**How to complete this task:**
Search the records below for the string "space", and report each line that contains it.
*** Data provided Section Begins ***
Computed values

When Ga4PAs3 (P3m1) (at 4.5 GPa) is calculated with PBE, the calculated smallest direct gap is 0.752 eV. Measurements on Ga4PAs3 (alloy, F-43m) find a band gap of 1.72 eV (film, photoluminescence). We ran PBE0 on willemite-II Si3N4 (I-43d) (-1.5% biaxial strain in the (001) plane, other dimensions held) and found that its calculated band gap is 6.30 eV. In the lab, unstrained Si3N4 (amorphous) shows a band gap of 4.8 eV (photoelectron spectroscopy). We ran r2SCAN on CoAgZn2 (P4/mmm) (-0.5% (001) biaxial strain) (remark: doubtful) and found that its density of states within about 0.2 eV of the Fermi level is 0.486 states/eV per atom. We ran PBE0@PBE on zinc metagermanate (ZnGeO3) (Ibam) and found that its calculated band gap is 4.96 eV. We ran PBEsol on La2PbGeO6 (P4/mmm) and found that its formation energy is -1.97 eV/atom. We ran PBE on HfZr3O8 (P4/mmm) (at 7.5 GPa) and found that its calculated band gap is 3.44 eV. When LiAu (I41/amd) is calculated with PBEsol, the density is 10.74 g/cm³, the mean distance to the nearest neighbour is 2.746 Å, the lattice constant a is 4.673 Å, the lattice constant c is 5.774 Å and the shortest distance from Au to another atom is 2.746 Å. When Al4As3P (P-43m) is calculated with PBE, the static dielectric constant is 11.3.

DFT results

Within PET-MAD-S 1.6 (machine-learned potential), AlB2P2As (space group C2) is found to have a V/N of 15 Å3/atom.

RbNiInCl6 (space group P312) was studied in HSE06, where its V/N equals 30 Å3/atom.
Simulation summary

Formula	Symmetry	Method	Result
Co₂GeS₄	Pmn2₁, orthorhombic	DFT (r2SCAN)	largest atomic moment 2.22 μB; magnetisation 0.00 T; lead of parallel spins over the best other order -114 meV per magnetic atom
LiV₈O₁₂	Cc, monoclinic	r2SCAN+U	magnetic moment 0.00 μB/atom
W₂Be₂C₃	P6₃/mmc, hexagonal	DFT (r2SCAN)	bulk modulus 324 GPa
In₂Al	Immm, orthorhombic	DFT (r2SCAN)	density 6.14 g/cm³; energy above competing phases 165 meV/atom; cohesive energy 2.63 eV/atom; states at Fermi level 0.44 per eV per atom
TaMoMn₄Al₂	P4/mmm, tetragonal	DFT-PBEsol	density 9.02 g/cm³; energy above competing phases 35 meV/atom; states at Fermi level 0.78 per eV per atom
Ga2SnVO4	C2/m	r2SCAN+U+rVV10	density 5.33 g/cm³; energy above competing phases 193 meV/atom; states at Fermi level 0.24 per eV per atom
PtAl₄Ge₅	Cmmm, orthorhombic	DFT (r2SCAN)	formation energy -0.26 eV/atom
SrSc₂SiO₆	C2, monoclinic	DFT (r2SCAN)	density 3.80 g/cm³; energy above competing phases 70 meV/atom; cohesive energy 6.65 eV/atom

DFT results

[PBE0] monoclinic Ge1 N8 Si5 in Pm: computed band-gap energy = 6.18 eV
Computed values

| formula | space group | method | polycrystalline shear modulus in the Voigt-Reuss-Hill approximation [GPa] | E<sub>VRH</sub> [GPa] | relative total energy (R-3m phase taken as zero) [meV/atom] | experiment |
|---|---|---|---|---|---|---|
| indium phosphide | P-6m2 | SevenNet-l3i5 (machine-learned potential) | 13.41 | 37.11 | 331.7 | InP (F-43m): shear modulus = 33 GPa; InP (zincblende, F-43m): Young's modulus = 93.8 GPa (isotropic polycrystal average) |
*** Data provided Section Ends ***
**Task solution:**
Within PET-MAD-S 1.6 (machine-learned potential), AlB2P2As (space group C2) is found to have a V/N of 15 Å3/atom.
RbNiInCl6 (space group P312) was studied in HSE06, where its V/N equals 30 Å3/atom.
| formula | space group | method | polycrystalline shear modulus in the Voigt-Reuss-Hill approximation [GPa] | E<sub>VRH</sub> [GPa] | relative total energy (R-3m phase taken as zero) [meV/atom] | experiment |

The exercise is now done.